* _Task to complete_
Each line in the records below, from the one that contains "0.43 per eV per atom" to the one that contains "4.91 eV atom⁻¹", should be reproduced exactly, the first and last included.

* _Input for this task_

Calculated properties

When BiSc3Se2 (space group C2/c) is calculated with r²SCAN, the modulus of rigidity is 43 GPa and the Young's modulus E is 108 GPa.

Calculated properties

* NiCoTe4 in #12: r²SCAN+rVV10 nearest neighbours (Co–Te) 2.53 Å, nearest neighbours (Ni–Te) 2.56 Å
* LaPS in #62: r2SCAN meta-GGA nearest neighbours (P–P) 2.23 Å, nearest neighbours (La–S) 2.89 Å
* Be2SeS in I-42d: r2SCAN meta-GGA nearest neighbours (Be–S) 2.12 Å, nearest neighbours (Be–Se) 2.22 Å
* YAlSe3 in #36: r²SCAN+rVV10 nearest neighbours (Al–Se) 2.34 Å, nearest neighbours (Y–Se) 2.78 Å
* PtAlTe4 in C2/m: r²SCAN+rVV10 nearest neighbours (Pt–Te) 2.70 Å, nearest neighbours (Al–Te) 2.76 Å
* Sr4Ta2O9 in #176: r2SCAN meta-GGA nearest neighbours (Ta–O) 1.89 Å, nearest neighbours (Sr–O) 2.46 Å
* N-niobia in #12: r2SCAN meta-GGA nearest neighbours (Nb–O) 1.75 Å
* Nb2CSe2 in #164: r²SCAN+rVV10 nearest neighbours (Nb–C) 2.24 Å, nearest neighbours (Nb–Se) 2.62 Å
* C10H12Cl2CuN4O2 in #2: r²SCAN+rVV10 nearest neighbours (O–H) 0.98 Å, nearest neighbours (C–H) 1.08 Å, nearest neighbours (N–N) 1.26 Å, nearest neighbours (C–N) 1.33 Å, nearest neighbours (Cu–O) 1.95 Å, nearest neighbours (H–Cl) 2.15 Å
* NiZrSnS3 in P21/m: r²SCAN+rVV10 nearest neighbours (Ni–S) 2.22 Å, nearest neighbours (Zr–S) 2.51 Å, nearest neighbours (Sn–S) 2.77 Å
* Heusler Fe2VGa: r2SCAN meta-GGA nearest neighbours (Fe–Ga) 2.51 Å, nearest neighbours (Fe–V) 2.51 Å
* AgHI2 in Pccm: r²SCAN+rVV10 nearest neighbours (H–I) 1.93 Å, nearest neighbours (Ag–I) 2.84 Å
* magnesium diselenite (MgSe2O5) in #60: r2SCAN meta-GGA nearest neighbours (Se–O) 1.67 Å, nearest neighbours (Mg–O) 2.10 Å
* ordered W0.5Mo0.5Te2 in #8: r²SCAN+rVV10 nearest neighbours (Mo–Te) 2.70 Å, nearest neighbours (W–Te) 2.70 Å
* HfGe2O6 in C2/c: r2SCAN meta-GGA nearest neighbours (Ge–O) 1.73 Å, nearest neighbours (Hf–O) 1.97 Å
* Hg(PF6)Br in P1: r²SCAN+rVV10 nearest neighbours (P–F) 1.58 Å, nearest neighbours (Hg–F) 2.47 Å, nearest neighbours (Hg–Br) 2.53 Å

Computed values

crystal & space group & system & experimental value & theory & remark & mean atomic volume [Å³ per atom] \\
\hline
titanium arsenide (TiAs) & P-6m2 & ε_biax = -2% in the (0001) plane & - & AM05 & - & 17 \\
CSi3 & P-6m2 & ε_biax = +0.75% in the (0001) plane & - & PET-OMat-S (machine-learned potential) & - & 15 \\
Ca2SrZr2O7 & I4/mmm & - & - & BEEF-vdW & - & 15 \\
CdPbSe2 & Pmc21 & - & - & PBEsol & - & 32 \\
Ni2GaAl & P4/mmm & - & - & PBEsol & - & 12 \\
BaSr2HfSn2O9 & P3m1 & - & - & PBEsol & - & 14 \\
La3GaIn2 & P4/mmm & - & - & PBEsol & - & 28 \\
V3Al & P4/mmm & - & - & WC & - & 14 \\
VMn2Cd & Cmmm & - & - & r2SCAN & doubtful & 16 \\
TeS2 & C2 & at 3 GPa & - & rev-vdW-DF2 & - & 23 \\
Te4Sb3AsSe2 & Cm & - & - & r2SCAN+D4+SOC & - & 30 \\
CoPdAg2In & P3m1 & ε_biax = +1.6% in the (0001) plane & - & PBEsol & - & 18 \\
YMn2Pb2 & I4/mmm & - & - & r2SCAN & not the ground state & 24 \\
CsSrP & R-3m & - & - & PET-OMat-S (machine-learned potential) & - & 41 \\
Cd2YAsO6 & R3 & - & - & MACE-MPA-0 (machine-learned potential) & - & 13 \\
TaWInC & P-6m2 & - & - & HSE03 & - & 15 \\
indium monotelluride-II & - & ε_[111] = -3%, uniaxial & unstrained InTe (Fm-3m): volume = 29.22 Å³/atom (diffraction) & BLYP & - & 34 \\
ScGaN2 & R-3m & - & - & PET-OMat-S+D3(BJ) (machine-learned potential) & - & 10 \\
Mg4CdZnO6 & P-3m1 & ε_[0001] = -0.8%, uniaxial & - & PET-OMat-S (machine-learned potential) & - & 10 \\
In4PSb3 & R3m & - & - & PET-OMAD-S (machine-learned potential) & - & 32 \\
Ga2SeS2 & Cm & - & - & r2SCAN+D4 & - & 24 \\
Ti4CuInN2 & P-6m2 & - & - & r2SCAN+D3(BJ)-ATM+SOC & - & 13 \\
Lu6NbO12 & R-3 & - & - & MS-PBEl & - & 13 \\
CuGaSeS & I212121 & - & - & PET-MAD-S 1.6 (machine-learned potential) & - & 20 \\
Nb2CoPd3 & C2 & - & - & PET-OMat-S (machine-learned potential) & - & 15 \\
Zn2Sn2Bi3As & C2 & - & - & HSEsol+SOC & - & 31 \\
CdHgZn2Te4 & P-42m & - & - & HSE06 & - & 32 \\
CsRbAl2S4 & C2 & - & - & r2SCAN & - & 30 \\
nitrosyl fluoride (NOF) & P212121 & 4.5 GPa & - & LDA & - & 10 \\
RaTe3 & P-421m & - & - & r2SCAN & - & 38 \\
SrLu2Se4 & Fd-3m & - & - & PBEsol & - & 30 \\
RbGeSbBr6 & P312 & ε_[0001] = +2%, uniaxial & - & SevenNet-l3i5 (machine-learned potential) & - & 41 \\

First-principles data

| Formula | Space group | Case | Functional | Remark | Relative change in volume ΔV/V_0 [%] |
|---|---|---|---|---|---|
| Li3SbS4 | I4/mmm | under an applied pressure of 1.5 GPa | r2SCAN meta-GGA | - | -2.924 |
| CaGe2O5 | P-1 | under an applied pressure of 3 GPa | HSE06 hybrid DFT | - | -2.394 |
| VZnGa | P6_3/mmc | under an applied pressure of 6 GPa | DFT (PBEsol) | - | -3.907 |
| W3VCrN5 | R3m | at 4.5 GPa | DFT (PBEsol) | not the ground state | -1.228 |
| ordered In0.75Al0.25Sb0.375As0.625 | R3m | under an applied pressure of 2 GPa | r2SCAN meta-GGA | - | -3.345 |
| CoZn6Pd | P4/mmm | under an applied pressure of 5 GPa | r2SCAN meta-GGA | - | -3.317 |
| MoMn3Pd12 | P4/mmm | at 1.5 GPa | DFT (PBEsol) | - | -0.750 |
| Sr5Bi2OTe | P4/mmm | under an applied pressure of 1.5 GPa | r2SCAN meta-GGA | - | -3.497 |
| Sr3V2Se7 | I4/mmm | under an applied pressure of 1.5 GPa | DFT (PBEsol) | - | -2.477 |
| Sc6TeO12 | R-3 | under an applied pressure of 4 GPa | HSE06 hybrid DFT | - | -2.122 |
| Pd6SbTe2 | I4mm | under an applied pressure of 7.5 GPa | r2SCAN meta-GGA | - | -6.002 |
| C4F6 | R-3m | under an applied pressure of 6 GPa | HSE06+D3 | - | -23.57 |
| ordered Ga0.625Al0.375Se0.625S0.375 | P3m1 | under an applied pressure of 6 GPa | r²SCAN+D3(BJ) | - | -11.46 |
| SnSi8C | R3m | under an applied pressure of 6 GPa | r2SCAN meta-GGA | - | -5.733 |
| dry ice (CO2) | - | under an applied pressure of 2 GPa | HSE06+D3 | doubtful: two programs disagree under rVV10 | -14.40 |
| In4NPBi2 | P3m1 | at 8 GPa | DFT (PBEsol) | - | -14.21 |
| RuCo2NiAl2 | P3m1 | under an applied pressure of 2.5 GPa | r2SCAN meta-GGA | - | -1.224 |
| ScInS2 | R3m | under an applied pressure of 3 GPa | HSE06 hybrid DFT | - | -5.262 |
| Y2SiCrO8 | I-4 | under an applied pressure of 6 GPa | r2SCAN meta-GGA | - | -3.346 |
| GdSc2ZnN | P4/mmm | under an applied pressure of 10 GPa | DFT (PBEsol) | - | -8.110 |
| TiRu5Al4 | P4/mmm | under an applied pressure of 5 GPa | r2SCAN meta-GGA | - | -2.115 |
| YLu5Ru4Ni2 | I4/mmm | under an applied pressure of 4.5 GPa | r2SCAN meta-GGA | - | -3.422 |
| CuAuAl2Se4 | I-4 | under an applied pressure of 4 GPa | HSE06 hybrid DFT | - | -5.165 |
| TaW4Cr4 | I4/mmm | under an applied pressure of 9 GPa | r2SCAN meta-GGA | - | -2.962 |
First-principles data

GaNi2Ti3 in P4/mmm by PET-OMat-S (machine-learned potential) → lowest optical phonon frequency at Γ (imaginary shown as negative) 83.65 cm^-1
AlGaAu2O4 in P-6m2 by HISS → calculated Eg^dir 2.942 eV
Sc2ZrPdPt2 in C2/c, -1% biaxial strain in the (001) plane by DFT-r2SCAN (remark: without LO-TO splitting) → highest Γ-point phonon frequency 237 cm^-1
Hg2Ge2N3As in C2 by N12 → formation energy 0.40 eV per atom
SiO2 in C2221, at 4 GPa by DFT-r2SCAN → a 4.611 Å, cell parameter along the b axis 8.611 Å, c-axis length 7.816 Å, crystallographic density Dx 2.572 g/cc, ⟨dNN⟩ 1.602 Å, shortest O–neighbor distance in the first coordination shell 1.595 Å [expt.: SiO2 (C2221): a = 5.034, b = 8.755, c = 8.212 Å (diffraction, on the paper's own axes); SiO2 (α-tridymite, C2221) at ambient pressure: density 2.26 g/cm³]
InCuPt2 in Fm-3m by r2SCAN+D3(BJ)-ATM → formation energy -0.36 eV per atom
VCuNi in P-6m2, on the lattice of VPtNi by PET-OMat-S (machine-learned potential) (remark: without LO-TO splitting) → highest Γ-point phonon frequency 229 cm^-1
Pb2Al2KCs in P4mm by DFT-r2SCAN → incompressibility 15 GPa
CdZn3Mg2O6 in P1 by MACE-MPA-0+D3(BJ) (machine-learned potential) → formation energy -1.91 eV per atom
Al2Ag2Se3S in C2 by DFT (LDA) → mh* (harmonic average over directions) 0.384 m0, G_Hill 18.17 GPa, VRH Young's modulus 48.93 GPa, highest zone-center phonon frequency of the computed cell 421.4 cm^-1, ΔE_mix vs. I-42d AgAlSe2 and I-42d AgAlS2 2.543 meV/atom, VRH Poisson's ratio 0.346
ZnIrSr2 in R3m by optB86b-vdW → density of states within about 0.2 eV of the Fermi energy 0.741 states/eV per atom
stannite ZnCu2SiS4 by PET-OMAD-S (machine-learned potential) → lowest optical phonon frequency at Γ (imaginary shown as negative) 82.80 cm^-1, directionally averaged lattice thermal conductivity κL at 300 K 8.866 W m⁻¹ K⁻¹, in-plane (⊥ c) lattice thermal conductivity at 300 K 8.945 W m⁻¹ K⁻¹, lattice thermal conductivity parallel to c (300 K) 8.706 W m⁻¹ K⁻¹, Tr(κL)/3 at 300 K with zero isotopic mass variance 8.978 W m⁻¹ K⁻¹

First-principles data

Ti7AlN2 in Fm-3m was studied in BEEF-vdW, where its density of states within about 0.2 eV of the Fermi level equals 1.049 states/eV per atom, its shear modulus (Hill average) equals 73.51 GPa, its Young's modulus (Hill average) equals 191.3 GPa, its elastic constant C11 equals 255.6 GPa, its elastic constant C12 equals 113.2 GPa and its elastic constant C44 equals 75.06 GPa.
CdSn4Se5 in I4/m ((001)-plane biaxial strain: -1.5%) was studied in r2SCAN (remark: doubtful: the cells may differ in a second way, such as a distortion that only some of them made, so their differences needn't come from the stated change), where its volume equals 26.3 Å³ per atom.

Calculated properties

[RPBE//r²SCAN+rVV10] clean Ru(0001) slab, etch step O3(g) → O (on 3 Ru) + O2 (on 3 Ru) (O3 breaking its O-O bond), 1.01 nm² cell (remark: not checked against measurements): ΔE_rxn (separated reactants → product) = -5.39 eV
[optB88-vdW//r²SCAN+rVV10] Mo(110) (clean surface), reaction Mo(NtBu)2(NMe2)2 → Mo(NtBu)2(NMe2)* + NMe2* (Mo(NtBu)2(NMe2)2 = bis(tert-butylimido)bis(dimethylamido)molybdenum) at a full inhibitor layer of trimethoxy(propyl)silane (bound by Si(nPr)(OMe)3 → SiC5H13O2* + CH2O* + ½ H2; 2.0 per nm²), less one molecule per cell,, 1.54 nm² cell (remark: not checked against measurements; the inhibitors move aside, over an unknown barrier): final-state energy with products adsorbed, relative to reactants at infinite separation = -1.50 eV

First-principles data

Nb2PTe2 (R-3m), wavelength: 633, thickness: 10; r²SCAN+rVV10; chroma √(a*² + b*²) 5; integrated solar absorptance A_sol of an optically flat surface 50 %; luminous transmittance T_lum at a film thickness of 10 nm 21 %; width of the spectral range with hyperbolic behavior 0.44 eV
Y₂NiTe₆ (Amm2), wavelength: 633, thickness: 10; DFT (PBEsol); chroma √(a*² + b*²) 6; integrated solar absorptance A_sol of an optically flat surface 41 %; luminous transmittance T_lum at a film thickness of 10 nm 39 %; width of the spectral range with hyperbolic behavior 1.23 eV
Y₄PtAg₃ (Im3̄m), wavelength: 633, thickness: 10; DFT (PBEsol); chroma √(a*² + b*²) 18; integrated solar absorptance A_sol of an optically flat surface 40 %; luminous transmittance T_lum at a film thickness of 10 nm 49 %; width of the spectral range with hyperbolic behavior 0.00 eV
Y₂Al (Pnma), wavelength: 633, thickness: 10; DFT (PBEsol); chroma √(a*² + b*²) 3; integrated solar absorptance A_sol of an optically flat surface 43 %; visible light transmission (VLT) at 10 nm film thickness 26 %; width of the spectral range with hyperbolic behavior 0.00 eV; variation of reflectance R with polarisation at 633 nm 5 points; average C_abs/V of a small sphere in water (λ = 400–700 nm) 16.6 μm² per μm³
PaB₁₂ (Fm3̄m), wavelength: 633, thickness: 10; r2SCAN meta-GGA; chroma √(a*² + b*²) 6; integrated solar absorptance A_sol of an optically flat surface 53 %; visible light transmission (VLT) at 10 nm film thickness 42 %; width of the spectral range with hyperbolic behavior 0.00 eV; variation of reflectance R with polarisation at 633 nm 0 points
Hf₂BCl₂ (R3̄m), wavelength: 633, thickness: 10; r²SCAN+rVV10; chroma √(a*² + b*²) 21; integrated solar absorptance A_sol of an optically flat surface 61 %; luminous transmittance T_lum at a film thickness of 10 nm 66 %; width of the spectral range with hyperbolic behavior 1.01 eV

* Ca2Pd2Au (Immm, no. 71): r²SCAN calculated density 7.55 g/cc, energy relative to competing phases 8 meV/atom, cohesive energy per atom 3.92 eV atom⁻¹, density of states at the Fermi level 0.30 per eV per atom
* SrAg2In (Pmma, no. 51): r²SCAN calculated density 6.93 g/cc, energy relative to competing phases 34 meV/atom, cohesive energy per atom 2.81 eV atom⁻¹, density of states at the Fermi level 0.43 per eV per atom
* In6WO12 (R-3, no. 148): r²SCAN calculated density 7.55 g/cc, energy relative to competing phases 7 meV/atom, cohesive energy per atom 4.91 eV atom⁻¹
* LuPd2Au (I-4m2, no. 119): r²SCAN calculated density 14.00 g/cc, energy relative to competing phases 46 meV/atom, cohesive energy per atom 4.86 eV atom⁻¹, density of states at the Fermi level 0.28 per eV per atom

* _Your solution_
* SrAg2In (Pmma, no. 51): r²SCAN calculated density 6.93 g/cc, energy relative to competing phases 34 meV/atom, cohesive energy per atom 2.81 eV atom⁻¹, density of states at the Fermi level 0.43 per eV per atom
* In6WO12 (R-3, no. 148): r²SCAN calculated density 7.55 g/cc, energy relative to competing phases 7 meV/atom, cohesive energy per atom 4.91 eV atom⁻¹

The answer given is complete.